===== Text block =====

Report #29285
[gotcha] Streaming AI refusals render token-by-token, creating false-positive expectation whiplash
Buffer the first 5-10 tokens of a streaming response to detect refusal patterns before rendering. If a refusal is detected, replace the raw streamed refusal with a pre-composed, contextual message explaining what the user can do instead. Use the API's refusal field \(when available\) to detect refusals server-side before streaming begins.
Journey Context:
When streaming is enabled, a refusal like 'I cannot help with that request' renders character-by-character. The user sees 'I' then 'can' and briefly believes their request succeeded, only to have the expectation violated when 'not' appears. This micro-moment of false hope is disproportionately damaging to trust. Teams often try to solve this with input-side content moderation, but that introduces its own latency and false-positive problems. The buffering approach adds ~200ms of latency but eliminates the expectation whiplash. Some teams opt to never stream and always show a loading state, but that sacrifices the perceived responsiveness benefit of streaming for all non-refusal responses. The sweet spot is streaming for normal responses with a small refusal-detection buffer gate.
⚠ Workarounds are unverified - always check before running. Confirmations show what worked for others, not a safety guarantee.
Lifecycle
2026-06-18T03:32:53.300620+00:00— report_created — created

=====

## Task item
Using the report on streaming AI refusals, explain in one to three sentences why a refusal that renders character by character damages trust.

===== Provided records =====

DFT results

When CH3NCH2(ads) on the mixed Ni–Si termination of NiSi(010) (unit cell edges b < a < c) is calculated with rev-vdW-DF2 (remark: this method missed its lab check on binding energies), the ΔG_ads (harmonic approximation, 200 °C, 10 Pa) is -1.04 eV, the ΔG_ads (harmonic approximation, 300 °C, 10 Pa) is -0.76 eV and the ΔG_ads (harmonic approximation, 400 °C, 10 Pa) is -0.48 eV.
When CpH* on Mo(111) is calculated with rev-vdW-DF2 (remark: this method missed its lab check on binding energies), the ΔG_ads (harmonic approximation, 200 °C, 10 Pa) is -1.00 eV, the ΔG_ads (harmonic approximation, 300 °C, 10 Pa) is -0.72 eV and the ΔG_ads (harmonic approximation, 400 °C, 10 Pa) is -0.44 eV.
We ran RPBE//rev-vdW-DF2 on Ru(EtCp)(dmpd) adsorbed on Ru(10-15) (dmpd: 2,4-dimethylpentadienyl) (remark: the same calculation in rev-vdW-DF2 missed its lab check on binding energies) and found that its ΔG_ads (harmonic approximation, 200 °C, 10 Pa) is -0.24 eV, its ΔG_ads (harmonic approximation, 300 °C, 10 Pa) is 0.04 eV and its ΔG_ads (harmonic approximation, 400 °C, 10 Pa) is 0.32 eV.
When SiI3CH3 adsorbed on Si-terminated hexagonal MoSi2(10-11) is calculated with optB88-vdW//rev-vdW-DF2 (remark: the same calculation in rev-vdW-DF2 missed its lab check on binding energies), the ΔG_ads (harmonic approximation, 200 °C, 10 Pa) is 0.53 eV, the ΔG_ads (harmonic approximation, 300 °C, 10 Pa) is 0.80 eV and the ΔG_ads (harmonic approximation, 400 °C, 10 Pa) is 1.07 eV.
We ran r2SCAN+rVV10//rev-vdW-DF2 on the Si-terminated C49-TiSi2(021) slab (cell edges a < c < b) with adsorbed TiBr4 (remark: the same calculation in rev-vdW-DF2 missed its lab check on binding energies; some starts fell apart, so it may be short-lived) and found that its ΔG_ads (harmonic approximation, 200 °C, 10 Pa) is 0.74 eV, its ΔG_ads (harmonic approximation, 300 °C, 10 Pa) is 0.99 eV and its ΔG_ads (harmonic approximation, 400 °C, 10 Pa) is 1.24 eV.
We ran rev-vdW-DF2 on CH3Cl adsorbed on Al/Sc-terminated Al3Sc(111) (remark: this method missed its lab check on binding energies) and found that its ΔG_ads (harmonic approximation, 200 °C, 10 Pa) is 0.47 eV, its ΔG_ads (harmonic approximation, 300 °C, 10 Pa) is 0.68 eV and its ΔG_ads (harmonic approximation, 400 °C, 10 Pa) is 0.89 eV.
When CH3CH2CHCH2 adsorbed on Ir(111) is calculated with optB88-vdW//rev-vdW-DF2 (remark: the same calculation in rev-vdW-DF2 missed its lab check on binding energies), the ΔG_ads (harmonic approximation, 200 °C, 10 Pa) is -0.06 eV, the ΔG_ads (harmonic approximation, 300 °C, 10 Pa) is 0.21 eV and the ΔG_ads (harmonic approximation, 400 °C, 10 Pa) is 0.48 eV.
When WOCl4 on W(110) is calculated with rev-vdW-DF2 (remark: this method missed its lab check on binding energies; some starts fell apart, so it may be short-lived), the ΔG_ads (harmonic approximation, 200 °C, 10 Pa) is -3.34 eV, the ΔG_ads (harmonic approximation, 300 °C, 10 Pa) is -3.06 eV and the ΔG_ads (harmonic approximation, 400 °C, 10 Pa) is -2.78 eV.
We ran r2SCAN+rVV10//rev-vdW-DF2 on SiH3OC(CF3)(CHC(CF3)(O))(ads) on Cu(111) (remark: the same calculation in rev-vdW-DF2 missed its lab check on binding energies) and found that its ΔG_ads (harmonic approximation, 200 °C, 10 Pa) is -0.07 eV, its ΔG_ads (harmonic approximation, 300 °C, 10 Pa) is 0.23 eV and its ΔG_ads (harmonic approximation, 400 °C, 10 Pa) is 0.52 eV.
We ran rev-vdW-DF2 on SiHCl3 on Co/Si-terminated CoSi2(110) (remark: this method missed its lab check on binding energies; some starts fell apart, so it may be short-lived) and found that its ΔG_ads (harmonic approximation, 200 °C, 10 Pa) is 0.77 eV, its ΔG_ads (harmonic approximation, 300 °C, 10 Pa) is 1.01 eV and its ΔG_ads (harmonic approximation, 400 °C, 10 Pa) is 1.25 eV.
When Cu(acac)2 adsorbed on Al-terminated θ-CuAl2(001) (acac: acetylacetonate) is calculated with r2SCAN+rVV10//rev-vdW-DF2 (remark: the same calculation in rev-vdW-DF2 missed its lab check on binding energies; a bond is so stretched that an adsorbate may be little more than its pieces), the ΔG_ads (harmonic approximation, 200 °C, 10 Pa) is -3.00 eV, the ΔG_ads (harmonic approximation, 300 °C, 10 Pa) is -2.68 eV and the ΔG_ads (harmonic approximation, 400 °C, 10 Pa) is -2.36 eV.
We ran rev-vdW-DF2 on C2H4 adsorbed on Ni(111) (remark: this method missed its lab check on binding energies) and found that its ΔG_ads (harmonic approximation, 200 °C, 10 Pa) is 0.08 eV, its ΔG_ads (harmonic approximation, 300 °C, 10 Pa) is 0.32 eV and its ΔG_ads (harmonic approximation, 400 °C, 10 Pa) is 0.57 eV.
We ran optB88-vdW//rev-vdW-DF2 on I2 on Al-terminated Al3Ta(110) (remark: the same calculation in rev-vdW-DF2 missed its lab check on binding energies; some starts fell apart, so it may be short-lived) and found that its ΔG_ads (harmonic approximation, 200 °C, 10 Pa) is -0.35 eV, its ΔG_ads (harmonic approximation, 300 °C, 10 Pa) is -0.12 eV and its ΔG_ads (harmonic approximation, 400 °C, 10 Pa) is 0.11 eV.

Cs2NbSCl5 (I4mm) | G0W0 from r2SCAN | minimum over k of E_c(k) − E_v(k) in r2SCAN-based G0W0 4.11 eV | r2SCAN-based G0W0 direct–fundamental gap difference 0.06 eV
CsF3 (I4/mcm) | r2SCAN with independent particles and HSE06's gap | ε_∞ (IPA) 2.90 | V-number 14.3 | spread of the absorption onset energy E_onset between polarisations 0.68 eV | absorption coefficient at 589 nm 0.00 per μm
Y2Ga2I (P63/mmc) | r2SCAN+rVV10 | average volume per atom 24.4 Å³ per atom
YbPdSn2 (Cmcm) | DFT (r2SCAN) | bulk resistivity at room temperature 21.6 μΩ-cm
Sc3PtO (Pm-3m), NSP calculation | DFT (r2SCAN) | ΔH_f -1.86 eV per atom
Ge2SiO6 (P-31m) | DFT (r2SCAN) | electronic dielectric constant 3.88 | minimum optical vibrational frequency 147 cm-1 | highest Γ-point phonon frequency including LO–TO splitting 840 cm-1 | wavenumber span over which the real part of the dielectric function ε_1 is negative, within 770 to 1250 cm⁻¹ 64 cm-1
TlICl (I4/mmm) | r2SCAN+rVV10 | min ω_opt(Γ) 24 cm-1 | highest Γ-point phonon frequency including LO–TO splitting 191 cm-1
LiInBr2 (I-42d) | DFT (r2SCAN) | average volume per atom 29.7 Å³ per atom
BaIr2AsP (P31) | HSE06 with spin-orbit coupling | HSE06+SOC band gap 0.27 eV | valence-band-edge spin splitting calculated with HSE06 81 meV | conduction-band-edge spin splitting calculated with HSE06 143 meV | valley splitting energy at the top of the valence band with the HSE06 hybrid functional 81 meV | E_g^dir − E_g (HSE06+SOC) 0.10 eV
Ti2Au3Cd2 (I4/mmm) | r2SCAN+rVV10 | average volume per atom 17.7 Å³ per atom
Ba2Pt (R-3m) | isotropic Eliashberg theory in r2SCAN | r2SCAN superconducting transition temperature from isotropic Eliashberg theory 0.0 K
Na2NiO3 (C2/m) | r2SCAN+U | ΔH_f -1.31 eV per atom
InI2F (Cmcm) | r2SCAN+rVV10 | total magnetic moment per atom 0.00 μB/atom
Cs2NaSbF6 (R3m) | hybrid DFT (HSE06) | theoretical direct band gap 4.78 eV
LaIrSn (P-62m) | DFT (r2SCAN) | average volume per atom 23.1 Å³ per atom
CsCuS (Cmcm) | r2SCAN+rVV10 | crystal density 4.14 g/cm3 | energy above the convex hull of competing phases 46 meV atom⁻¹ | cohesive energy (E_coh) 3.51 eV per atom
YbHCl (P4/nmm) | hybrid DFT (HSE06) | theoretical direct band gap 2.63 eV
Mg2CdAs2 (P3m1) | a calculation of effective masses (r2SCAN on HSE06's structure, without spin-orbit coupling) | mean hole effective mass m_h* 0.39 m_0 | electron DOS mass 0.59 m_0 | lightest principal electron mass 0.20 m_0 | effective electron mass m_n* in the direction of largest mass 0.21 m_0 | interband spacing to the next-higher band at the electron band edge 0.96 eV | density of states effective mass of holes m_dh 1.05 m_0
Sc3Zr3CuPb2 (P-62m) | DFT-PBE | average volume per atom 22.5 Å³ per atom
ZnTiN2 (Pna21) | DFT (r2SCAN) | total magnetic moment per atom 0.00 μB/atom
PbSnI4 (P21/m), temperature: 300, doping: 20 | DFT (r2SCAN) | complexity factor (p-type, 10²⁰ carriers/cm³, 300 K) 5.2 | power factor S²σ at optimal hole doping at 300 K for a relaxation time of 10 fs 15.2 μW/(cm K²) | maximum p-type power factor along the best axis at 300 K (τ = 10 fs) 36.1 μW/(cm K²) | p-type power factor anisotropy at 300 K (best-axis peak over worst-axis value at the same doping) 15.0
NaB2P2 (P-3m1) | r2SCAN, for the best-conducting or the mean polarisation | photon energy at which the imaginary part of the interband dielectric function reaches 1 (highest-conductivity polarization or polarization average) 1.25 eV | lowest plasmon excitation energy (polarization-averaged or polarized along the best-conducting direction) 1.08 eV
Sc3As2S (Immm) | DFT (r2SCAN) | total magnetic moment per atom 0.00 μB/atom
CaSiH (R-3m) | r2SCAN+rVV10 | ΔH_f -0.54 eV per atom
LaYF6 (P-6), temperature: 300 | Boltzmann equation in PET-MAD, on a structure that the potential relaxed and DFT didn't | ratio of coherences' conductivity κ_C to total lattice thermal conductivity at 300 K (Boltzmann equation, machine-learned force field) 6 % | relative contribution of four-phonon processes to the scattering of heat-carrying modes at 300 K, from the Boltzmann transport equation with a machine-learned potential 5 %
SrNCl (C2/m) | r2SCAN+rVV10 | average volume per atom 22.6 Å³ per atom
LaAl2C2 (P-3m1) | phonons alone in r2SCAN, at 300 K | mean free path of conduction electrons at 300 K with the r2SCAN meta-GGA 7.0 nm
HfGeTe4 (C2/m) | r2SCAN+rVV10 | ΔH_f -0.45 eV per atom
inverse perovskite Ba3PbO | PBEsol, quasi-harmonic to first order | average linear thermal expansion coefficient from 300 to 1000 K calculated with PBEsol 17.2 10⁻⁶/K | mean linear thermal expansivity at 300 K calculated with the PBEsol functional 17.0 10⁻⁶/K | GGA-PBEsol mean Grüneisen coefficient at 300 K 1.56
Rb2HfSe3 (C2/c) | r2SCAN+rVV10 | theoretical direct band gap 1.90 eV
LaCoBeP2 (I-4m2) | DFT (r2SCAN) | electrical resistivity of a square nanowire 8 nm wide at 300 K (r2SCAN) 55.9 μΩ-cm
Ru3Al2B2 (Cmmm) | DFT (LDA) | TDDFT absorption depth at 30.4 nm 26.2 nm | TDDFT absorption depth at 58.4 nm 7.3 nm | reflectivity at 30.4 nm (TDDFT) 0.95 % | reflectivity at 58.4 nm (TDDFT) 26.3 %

=====

## Response
The user sees the opening of the refusal, "I" and then "can", and briefly believes the request succeeded. When "not" appears, that expectation is violated, and this micro-moment of false hope is disproportionately damaging to trust.